Before I founded IPaintMyMind, I had built up a collection of gig posters and art prints by the likes of Jermaine Rogers, Emek, Justin Santora, Dan Grzeca, Jay Ryan, a few of which you might recognize from projects here at IPaintMyMind.
The fact that gig posters are really all about the music gives fans a brand new way to think about and enjoy their favorite tunes. Synesthesia, the ways colors and sounds come together, comes to the fore and we see what incredible connection is created by bands and musicians that have fans worldwide.
I have always loved the communal experience of a concert, the power and creativity that everyone in attendance is a part of, and how people from other sides of the world can form an instant bond over having been at the same concert. This gives the gig poster for that show so much more meaning, and is why it has become one of the most successful ways bands can monetize their art directly.
When you purchase a gig poster, both the band and the artist are making money. And they rarely have to give a cut to anyone else. Survey says? Buy gig posters!!
Gigposters usually range from $15 – $150, with most really between $25-$50. This means it’s within splurge spend distance for most folks. At least way more folks can participate than when we’re talking about acquiring a $10,000 original painting.

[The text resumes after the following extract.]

Formula; Space group; System; Functional; Result; experiment
VMoS5; I4mm; at 2 GPa; PBE; "length of lattice vector a 6.219 Å; unit-cell parameter c 10.63 Å; crystal density 2.482 g/cm^3; mean NN distance 2.189 Å; distance from sulfur to the closest atom in its first coordination shell 2.120 Å; longest S bond length in the first coordination shell 2.287 Å"; -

The price is thus inherently accessible, democratic, and for the people. And I’m just one of hundreds of thousands of concert goers that have supported their favorite bands and visual artists in this way. It’s so accessible that many artists evn offer annual subscriptions, which gives their biggest fans a chance to own everything they make that year, including every gig poster for every concert they were commissioned to make.
When you visit afine art museum, the content of the art is…well, more fringe. It’s less accessible, less of the people, often abstract, or put forward in some overly academic, intellectual, or stodgy way. When you buy a gig poster, the likelihood that it’s abstract or has to do with 17th century European culture is quite low.
In gig posters you see urban scenes, rural scenes, people, tons of figurative work, cars, and everything that bands think of and are inspired by. This means the entire color wheel is open to these gig posters and you often see surreal or far out depictions, because well, there are no rules.
The fact that the subject matter is stuff that real people are into makes all the difference.
When you ask regular people what kind of art they like, they often talk about the things they are into. This point is similar to the point above regarding content, but it’s even more important because it takes into account the overall presentation; the context in which the art is presented.
When you go see your favorite band in concert, it’s usually easy to see how what the band is doing sonically is inherently connected to what is being created visually for the gig poster. Bands really like to find great fits with artists they relate to and whose aesthetics are in line with theirs.
It’s amazing to find out how much cultural overlap there is between visual art and music. Artists and musicians are often friends, creating little communities of creatives that rely on each other for various facets of their overall output.
At IPaintMyMind, we love thinking about these cultural movements as eras in history, little vignettes in which creative forces come together and create cultural currencies, languages, and aesthetics.
We’re inspired by seeing the way in which multidisciplinary artists can continue to come together, and gigposters is one of the foremost instances of this incredible synergy.